## Provided text

---

Judging from the number of Waterville residents who showed up Feb. 20 for an informational meeting hosted by the Philomathic Club at United Lutheran Church, a solid group of residents are on the same wavelength as Cass.

Cass told the group that the program is structured to run one-hour sessions between two and three days per week, and would be led by volunteers who are trained in the fundamentals of the program, in CPR and in exercise safety. Cass assured the group that volunteers do not need to be in excellent shape, but just need to be willing to learn and able to lead classes.

Each SAIL session consists of a 5-8 minute warm-up and an 18-20 minute aerobic session. It finishes with work on static and dynamic balance, strength training and flexibility training. All these aspects have been shown in research studies to work together to prevent falls. Exercises are adaptable to the current physical condition of the participant and to those who face physical disabilities.

The Wellness Place provides all of the equipment necessary for the classes as well as the training materials needed for the volunteer instructors. Classes are free for participants, and though designed for those aged 65 and older, they are open to adults of all ages who feel they could benefit from the program.

The group response toward the idea of having the class in Waterville was very positive. Several of those who attended commented that they would be much more likely to participate in the class if they didn’t have to travel out of town to do so. In the next few months, the group is going to work on gathering two to four volunteers that could work together to teach three classes per week. The next training for instructors will be held April 10, so it is hoped that those interested in being the first teachers for the Waterville class can be present at this training.

The group also agreed to work on finding a good location for the class.

---

## Work order
Answer these using the text on the SAIL exercise program:
(a) At which church was the Feb. 20 informational meeting held?
(b) How long does the aerobic session last?
(c) On what date will the next training for instructors take place?

## Listed entries
---

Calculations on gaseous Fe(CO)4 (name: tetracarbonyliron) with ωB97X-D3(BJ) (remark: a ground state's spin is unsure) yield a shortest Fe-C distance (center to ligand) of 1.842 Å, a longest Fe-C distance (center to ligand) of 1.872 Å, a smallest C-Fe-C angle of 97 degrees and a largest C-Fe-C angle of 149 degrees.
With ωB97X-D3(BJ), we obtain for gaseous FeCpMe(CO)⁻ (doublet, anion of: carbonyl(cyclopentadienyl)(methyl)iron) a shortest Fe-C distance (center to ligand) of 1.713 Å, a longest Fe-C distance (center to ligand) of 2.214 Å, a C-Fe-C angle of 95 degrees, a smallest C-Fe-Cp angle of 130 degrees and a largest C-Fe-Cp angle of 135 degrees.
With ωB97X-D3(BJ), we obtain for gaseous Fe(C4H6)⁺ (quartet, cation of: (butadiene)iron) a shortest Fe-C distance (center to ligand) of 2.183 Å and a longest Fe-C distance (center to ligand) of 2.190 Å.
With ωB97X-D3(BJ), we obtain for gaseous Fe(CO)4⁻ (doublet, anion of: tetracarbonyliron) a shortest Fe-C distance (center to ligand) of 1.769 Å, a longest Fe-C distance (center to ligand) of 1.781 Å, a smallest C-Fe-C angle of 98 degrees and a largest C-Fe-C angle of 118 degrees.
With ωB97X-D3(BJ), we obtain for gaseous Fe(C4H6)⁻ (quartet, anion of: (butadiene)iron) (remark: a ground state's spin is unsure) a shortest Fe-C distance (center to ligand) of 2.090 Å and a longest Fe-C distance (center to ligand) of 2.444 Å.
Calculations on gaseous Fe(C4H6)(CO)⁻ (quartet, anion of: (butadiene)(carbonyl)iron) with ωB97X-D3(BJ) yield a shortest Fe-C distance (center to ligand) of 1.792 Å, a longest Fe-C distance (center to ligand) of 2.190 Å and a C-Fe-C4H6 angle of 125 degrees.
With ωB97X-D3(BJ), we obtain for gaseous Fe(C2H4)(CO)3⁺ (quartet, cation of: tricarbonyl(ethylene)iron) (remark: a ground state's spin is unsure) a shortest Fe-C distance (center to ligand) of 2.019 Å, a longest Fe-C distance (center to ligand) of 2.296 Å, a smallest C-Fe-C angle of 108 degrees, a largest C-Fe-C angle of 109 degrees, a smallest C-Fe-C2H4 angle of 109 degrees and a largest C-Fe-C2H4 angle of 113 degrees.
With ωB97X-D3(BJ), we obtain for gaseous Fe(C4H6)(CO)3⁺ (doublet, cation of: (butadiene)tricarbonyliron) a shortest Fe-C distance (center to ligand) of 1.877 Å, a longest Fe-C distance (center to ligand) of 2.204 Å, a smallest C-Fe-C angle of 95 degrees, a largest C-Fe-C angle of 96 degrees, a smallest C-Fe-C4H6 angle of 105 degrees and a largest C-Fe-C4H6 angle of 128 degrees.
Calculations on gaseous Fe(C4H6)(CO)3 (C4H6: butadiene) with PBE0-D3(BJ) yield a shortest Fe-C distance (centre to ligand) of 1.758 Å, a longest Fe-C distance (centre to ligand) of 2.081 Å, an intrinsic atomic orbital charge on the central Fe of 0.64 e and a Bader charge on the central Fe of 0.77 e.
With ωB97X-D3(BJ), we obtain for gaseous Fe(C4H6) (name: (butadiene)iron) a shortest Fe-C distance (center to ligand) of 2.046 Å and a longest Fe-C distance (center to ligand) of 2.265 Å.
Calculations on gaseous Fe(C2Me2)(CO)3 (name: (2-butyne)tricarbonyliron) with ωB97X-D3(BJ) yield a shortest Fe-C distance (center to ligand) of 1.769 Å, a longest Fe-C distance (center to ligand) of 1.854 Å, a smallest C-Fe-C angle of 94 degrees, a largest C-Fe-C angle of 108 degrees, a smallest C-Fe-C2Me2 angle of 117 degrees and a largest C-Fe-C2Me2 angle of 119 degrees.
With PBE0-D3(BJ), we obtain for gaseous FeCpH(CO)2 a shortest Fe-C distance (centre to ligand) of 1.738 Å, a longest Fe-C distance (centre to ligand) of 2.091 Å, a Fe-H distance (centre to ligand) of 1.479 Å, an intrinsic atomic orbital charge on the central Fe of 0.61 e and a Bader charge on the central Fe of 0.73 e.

---

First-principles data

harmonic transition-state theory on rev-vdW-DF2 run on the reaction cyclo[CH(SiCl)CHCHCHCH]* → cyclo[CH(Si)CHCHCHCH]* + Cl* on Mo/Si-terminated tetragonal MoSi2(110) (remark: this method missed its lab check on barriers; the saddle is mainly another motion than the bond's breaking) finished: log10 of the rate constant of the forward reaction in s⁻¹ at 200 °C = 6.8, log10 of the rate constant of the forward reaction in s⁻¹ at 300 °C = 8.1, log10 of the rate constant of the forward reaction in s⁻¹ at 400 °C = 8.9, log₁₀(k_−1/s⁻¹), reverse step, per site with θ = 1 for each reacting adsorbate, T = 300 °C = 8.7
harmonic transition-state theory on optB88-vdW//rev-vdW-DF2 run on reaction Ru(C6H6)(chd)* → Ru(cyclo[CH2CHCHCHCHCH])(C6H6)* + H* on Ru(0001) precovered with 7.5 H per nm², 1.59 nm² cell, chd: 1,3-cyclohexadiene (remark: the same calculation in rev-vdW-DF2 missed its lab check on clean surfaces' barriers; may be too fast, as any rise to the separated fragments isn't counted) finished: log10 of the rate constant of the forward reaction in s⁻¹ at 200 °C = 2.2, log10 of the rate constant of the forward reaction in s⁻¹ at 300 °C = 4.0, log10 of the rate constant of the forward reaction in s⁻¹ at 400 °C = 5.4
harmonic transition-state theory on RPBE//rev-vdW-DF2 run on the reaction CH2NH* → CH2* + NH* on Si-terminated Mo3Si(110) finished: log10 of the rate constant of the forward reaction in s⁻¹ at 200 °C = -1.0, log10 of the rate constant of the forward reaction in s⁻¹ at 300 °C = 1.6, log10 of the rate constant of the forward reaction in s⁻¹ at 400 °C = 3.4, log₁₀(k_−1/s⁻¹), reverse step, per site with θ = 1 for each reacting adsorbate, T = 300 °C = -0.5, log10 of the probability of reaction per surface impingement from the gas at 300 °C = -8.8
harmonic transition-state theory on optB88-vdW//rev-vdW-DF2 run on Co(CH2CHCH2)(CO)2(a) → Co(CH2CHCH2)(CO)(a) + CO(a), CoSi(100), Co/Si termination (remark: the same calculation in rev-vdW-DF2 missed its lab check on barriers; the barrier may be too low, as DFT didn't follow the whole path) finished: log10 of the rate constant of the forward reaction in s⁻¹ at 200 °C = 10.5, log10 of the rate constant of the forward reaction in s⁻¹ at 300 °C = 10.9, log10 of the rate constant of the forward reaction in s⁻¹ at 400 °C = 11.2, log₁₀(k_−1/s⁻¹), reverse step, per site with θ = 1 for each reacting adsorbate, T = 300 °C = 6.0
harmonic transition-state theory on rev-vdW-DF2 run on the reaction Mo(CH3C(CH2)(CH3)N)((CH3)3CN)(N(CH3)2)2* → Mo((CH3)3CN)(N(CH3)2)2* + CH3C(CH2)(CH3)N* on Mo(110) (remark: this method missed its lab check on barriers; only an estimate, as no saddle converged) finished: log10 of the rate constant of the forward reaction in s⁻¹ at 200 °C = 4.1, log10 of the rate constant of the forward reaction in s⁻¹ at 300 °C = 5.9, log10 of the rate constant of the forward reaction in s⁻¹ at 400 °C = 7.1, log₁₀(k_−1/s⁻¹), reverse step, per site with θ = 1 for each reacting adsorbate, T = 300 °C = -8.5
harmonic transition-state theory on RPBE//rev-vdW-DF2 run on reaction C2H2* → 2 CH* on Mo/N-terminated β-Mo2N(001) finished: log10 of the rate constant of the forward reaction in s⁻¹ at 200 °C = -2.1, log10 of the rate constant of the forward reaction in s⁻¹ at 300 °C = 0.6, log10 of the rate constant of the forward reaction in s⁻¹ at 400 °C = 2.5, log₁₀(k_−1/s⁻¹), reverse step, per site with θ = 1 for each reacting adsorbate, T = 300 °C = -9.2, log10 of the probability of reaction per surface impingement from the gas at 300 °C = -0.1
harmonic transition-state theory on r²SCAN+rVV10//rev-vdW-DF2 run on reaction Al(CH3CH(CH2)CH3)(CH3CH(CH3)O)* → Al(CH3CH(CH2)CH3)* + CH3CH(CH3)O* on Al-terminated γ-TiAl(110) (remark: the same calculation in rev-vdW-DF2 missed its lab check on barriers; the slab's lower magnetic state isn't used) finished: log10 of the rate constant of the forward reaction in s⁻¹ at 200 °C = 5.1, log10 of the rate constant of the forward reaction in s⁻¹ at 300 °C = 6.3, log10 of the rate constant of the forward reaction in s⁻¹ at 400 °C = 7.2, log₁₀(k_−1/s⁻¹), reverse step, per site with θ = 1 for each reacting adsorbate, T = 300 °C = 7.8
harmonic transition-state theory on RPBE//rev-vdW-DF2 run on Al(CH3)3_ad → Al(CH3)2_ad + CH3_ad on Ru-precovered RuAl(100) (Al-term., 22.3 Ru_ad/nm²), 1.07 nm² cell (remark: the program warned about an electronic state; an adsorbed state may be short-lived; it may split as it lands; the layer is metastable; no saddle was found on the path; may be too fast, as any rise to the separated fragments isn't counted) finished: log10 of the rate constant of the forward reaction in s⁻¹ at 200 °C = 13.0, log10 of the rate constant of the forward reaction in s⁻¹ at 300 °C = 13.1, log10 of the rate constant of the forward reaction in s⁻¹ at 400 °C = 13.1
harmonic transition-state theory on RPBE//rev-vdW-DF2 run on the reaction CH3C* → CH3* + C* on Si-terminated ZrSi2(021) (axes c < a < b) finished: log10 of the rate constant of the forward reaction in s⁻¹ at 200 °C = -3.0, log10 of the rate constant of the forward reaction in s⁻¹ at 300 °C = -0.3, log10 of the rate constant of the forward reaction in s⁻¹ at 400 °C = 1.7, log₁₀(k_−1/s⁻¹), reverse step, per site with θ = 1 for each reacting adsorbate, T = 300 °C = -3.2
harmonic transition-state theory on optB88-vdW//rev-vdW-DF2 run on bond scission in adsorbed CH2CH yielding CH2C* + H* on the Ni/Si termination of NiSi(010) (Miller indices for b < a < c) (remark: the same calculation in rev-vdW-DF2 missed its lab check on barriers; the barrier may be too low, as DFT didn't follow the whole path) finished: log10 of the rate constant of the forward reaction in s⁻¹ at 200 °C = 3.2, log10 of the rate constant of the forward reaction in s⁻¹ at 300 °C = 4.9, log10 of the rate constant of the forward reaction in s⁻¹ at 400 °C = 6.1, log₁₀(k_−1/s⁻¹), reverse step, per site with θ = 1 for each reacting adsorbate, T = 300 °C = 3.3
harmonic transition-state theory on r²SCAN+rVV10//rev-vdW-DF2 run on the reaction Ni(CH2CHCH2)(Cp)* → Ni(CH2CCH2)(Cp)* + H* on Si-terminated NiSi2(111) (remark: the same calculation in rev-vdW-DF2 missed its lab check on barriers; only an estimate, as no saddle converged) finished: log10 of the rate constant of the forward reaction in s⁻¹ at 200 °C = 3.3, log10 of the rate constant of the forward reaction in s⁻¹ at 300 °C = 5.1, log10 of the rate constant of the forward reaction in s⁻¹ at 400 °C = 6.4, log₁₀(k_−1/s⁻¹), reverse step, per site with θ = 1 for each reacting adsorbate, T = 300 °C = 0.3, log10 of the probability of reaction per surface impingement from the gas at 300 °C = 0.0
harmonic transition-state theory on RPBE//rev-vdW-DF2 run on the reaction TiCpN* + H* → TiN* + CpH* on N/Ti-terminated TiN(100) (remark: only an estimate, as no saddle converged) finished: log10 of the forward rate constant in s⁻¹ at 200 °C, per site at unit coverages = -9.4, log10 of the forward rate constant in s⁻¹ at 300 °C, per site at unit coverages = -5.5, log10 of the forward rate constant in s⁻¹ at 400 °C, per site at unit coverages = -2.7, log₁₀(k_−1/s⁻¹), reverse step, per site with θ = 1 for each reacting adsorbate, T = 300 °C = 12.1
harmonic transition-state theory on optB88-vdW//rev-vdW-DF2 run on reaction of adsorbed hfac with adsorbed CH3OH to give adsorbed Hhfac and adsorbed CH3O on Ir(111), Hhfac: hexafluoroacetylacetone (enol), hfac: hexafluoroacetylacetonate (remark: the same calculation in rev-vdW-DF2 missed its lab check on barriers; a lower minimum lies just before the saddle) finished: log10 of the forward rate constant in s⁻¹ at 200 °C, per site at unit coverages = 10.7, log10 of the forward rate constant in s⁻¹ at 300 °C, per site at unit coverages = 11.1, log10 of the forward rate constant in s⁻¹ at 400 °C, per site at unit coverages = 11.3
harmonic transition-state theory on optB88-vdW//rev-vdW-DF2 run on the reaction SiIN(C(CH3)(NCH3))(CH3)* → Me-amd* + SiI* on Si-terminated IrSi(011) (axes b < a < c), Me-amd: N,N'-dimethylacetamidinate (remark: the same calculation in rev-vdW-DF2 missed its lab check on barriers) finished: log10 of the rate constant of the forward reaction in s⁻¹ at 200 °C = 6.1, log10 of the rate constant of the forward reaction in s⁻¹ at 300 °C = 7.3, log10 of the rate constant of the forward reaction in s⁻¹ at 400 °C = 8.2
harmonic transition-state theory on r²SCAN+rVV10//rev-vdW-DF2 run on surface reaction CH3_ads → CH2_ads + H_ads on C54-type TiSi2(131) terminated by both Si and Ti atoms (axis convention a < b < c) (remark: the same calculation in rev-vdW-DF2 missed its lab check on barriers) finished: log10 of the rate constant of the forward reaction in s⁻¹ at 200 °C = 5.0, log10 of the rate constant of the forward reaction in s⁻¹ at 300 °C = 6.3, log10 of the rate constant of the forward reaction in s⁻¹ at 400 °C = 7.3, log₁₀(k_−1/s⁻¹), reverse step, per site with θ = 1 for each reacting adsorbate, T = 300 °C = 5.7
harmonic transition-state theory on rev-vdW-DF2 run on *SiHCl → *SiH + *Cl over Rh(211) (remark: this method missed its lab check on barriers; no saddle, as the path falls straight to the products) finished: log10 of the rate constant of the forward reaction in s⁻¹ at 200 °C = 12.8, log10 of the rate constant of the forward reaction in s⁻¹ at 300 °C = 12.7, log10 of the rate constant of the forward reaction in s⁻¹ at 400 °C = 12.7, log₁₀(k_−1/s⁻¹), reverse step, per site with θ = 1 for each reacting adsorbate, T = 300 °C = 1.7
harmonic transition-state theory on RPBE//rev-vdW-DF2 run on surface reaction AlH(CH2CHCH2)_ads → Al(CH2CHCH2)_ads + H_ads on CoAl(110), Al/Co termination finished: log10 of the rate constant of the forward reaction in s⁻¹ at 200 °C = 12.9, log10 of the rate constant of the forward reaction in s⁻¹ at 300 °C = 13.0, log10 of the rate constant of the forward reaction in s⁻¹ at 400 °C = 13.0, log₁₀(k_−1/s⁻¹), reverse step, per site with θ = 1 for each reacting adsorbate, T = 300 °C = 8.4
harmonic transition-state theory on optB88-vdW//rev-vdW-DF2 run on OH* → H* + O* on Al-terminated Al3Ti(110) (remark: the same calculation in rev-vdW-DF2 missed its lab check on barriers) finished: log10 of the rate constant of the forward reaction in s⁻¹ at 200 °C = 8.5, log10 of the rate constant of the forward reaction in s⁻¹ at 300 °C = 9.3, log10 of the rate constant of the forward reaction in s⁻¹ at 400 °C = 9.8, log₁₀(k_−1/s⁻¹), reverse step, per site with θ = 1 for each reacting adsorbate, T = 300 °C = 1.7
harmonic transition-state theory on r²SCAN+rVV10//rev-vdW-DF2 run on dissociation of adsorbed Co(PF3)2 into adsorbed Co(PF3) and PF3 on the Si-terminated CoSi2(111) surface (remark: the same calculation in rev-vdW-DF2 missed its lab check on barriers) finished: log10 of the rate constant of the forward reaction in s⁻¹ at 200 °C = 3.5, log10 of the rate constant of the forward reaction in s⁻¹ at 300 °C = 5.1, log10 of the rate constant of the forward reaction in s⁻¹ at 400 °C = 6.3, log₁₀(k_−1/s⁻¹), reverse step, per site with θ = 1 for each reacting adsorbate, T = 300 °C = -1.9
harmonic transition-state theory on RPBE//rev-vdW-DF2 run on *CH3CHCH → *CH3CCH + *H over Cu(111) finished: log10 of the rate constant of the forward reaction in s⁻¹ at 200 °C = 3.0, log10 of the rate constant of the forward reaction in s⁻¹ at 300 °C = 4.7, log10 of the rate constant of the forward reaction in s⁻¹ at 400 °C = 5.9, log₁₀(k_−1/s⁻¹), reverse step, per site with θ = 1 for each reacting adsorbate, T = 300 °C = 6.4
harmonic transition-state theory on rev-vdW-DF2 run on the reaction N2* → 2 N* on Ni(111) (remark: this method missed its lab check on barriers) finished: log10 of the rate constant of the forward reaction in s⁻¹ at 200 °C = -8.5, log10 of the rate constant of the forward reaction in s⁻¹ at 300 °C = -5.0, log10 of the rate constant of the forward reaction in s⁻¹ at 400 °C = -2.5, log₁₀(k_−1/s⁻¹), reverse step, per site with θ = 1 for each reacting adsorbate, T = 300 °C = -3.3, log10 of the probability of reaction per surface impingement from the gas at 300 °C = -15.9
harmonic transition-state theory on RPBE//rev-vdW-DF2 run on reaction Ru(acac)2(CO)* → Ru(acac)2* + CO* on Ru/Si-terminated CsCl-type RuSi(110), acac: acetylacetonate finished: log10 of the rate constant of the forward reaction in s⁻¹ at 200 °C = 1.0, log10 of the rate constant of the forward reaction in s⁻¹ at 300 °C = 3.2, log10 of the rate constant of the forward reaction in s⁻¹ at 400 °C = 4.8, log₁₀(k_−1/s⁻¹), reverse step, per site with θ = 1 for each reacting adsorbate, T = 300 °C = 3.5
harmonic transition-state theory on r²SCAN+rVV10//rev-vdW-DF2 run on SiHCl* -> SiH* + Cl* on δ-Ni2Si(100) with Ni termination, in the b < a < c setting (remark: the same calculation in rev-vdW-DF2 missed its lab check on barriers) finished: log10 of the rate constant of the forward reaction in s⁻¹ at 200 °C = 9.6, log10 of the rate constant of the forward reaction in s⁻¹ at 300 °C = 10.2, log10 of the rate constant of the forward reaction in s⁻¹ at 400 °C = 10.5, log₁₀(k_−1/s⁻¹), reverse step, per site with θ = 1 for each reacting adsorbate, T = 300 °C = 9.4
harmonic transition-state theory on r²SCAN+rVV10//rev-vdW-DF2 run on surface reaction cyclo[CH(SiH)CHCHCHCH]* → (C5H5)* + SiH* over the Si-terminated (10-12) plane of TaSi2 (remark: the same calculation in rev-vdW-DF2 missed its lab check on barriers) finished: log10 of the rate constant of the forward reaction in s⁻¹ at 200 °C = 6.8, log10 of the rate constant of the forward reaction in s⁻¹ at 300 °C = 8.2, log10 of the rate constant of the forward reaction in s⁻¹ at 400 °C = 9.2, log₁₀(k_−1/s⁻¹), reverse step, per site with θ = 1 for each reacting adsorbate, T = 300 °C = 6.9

---

## Answer for this exercise
(a) United Lutheran Church
(b) 18-20 minutes
(c) April 10